Source document >>
Volume 502: debated on Monday 14 December 2009

8. What recent assessment he has made of the effectiveness of the operation of the provisions of the US-UK extradition treaty. (306222)

I am grateful to the Home Secretary for that answer, but Gary McKinnon’s legal team has been forced to launch a fresh legal challenge in the High Court. The Home Secretary claims that his hands are tied, but many lawyers—including Lord Carlile, the Government’s independent reviewer of terrorism legislation—tell him differently. Why is he putting this grossly unbalanced immigration agreement with the US over and above the interests of a very vulnerable British citizen?

The hon. Gentleman asked a question about the US-UK treaty. The only argument that I have heard about the treaty being imbalanced is that of probable cause versus reasonable suspicion. I have not heard expressed anywhere another argument about why it may be imbalanced. That was, indeed, the gist of the debate that took place in the House in 2003-04, when the issue was put before Members.

In the case of Gary McKinnon, the issue is completely and absolutely academic. There is no reasonable suspicion involved; there is no probable cause involved; and Gary McKinnon has admitted to many of the offences. The hon. Gentleman may have a question about Gary McKinnon, but it does not relate to the issue in his original question about an imbalance in the UK-US treaty.

In the latest edition of Vogue, Hilary Clinton describes our Foreign Secretary as

“vibrant, vital, attractive and smart.”

She has obviously not met the Home Secretary! Given that very close relationship between Britain and the United States, however, and given that the Home Secretary says he has no more legal powers to intervene, surely the best course of action is a diplomatic resolution to the problem. Will he talk to the Foreign Secretary so that he can talk to Hilary Clinton to see whether this matter can be resolved?

Instructions to follow >> According to the debate on the US-UK extradition treaty, in which court has Gary McKinnon's legal team been forced to launch a fresh legal challenge?

Supplied data >>
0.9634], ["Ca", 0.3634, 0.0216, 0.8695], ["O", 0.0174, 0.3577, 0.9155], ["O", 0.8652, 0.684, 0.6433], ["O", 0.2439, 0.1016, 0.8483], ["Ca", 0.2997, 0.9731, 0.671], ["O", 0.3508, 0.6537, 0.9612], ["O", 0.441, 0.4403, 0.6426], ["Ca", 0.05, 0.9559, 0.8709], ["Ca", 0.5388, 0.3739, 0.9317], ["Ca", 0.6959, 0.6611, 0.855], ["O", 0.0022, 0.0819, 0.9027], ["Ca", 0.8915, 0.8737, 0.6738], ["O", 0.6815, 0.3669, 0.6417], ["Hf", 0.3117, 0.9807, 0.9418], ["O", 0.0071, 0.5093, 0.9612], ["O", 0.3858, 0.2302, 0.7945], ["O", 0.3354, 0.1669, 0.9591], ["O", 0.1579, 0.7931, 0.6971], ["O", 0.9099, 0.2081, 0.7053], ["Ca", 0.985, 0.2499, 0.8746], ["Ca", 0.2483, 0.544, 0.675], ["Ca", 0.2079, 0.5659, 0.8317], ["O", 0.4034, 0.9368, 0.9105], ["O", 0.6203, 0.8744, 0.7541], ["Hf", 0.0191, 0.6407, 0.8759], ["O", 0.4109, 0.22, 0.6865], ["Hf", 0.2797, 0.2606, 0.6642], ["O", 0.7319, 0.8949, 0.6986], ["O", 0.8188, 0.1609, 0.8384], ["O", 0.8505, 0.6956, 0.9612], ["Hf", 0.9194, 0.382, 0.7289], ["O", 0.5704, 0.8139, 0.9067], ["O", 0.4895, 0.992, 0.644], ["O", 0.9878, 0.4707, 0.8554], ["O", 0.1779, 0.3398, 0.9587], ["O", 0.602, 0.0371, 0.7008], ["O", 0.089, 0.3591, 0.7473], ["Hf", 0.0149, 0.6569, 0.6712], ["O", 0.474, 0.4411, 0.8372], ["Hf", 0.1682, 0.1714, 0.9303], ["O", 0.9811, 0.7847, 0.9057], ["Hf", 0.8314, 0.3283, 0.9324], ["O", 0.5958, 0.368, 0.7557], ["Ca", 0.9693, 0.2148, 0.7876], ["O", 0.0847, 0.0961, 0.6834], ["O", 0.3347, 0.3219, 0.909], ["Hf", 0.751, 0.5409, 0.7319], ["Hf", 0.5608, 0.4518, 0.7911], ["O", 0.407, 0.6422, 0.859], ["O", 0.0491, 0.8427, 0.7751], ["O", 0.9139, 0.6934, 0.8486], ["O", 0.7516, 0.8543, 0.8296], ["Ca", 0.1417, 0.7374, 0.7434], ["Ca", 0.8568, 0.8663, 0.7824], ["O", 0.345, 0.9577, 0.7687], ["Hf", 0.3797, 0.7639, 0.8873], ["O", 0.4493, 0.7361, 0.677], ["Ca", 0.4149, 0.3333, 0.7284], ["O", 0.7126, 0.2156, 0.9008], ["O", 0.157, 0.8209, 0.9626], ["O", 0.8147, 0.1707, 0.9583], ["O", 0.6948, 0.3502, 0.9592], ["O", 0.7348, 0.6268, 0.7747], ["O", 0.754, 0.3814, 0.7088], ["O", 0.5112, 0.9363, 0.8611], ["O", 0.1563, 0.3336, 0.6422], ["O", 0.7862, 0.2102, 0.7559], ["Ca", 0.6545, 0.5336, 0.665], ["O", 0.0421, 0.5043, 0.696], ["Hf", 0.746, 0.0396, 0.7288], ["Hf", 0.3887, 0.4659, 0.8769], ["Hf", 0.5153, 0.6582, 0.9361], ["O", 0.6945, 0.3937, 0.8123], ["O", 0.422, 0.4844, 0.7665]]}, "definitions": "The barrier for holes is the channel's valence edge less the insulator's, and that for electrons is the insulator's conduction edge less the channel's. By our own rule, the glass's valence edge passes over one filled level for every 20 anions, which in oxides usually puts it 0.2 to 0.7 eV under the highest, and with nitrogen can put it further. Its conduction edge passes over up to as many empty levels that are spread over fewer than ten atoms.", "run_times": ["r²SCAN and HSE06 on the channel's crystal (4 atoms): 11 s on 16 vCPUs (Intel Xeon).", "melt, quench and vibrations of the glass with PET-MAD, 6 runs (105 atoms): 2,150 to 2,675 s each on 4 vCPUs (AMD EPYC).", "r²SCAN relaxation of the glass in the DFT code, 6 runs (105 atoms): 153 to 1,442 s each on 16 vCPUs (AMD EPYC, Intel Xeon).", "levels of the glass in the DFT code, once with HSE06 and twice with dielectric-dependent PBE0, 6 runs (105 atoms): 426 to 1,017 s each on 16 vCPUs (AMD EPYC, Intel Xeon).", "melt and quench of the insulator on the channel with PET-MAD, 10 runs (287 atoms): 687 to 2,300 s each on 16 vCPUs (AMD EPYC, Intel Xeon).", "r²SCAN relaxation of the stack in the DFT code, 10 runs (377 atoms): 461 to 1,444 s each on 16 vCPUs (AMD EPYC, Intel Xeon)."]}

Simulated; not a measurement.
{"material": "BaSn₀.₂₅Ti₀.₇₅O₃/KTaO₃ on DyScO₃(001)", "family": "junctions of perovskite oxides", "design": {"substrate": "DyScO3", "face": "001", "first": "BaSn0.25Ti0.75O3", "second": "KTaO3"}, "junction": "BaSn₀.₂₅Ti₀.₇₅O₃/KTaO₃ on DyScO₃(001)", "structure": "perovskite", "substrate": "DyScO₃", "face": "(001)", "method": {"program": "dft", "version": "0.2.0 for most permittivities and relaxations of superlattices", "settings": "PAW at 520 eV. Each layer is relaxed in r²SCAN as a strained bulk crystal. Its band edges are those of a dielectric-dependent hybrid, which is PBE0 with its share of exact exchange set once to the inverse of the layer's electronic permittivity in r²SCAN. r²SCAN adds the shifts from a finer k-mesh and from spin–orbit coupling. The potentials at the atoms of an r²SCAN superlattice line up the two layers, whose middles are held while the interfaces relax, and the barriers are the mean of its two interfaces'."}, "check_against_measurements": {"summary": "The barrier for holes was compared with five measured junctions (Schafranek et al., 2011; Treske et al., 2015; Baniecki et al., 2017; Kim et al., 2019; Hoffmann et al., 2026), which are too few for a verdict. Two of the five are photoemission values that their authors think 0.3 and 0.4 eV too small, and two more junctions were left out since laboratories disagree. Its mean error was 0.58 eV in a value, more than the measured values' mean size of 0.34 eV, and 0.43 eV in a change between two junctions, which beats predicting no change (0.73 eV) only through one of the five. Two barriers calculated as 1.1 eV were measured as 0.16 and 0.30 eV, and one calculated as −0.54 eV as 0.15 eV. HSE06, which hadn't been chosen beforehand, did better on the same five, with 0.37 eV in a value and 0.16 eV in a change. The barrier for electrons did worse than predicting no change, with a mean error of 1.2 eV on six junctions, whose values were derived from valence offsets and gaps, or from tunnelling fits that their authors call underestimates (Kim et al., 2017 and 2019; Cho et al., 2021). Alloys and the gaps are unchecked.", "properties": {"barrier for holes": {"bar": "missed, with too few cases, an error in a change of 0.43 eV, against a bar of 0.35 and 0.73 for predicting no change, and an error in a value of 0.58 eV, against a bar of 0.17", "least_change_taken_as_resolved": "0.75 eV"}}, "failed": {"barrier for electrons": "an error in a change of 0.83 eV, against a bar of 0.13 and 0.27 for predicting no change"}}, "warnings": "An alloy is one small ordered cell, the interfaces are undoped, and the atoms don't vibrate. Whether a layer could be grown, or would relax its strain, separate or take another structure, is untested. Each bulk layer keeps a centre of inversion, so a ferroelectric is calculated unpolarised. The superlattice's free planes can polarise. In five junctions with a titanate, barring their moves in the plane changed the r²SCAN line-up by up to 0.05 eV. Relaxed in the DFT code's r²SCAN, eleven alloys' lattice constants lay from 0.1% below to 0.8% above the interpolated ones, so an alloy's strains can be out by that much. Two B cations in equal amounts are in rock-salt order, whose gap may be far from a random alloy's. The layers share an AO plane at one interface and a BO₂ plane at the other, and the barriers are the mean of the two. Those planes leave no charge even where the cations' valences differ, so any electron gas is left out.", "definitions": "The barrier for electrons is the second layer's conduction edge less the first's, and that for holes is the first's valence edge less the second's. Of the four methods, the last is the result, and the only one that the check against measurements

Exercise response >> The High Court.